Replicate this work with any data to create an art-recommendation HoloLens application.
This project shows an application for augmented reality in museums. We provide all the steps necessary to write an art-recommendation application for the Microsoft HoloLens. This project makes use of data from The Metropolitan Museum of Art (The MET) Collection API, but the code is written in such a way that it can be adapted to other data sources. The project consists of two major components, namely the backend
(for data processing, image similarity search, and web app endpoint deployment) and the frontend
(Unity application and visualization for the Hololens), in which we build off of this tutorial. We step through the components and explain how to replicate the work in this document.
Key Topics: Microsoft HoloLens, Unity, Computer Vision, Docker, Python, C#
These are the type of results you will have by the end of the guide. The first .gif demonstrates the current UI. The other videos illustrate the core components but at earlier stages of development.
Full functionality with current UI. See the video on YouTube here.
Perform an Air tap with the HoloLens to draw the information panels.
Information panels are spawned for each Air tap based on what you are looking at. Here you see the panels overlayed in the real-world. Note that the panels have a new UI, which is depicted in the GIF at the top.
Here is a closer look at an information panel. Sorted left to right, the small images represent the closest-looking images in your dataset (in our case, a portion of The MET data). Clicking on the small images brings up the information for that particular art piece. These 5 similar images came from searching the dataset with an image of myself, which is why the recommended art pieces are human depictions. (Ignore the white text behind the title; this was for testing purposes.)
Set up a virtual environment for local development before deploying to an Azure VM. These commands work on a Linux/Unix machine, but similar commands will work for other devices. If new to using virtualenv, check out their documentation here.

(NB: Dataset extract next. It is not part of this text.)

DFT results

calcium hafnium tin oxide Ca2HfSnO6 (P21/c), partner: Al(001) by r2SCAN+rVV10 with HSE06's edges -> Schottky barrier for electrons against Al(001) by r2SCAN+rVV10 with HSE06's edges 2.27 eV, Schottky barrier for holes against Al(001) by r2SCAN+rVV10 with HSE06's edges 3.93 eV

# first clone the repository
git clone <repository_url>
# navigate the the repository
cd path/to/the/repository
# create the virtual environment in a folder named venv
python3 -m venv venv
# start using the environment
source venv/bin/activate
# updgrade pip and install dependencies
pip install --upgrade pip
pip install -r main/requirements.txt
# install kernel for jupyter notebook
# this allows you to use this virtualenv in the notebooks
ipython kernel install --user --name=arart
# to deactivate the environment after use
deactivate
We use a virtualenv
like this for local testing, but we use Docker
containers for deployment (which is described later). virtualenv
is simply faster when working on your local machine, but Docker
makes it easy to deploy on an Azure VM. Because all dependencies are listed in the requirements.txt file, it's easy to go back and forth between virtualenv
and Docker
.
If using data from a source other than The MET, this section will require the most code on your end. We do our best to outline the necessary steps in the iPython notebooks. The final output will be a folder of images with a .csv file with fields of textual informtion.
Make sure you have Jupyter Notebook installed and set up before proceeding. Then run the following commands to start the Jupyter notebook:
# start the notebook in the terminal
jupyter notebook
# navigate to the specified address in a browser
# in the web GUI
click Kernel -> Change kernel -> arart
Note if doing this on an Ubuntu machine, you will need to install some dependencies for
import cv2
to work.
# these commands should be run in the terminal before running the notebooks
sudo apt update
sudo apt install -y libsm6 libxext6
sudo apt-get install libsm6 libxrender1 libfontconfig1
-
0_CreateDatasetFromMetAPI.ipynb
- This notebook queries the MET API for a specified number of times to create a .csv file. Each row in the .csv file if for a different object in the museum. The columns are for each field in the dataset. The following image shows what the .csv should look like. Not all the entries will be complete, such as the image URL for objectID 36. We simply ignore these fields for this product.
-
- This notebook will use the .csv file created from CreateDatasetFromMetAPI.ipynb to download the images to an
images
folder. However, this may not be needed depending on the dataset used. If you have access to the images, you will just have to format aimages
folder to have entries with<objectid>.jpg
. We ignore the objects in the dataset that don't have an associated image.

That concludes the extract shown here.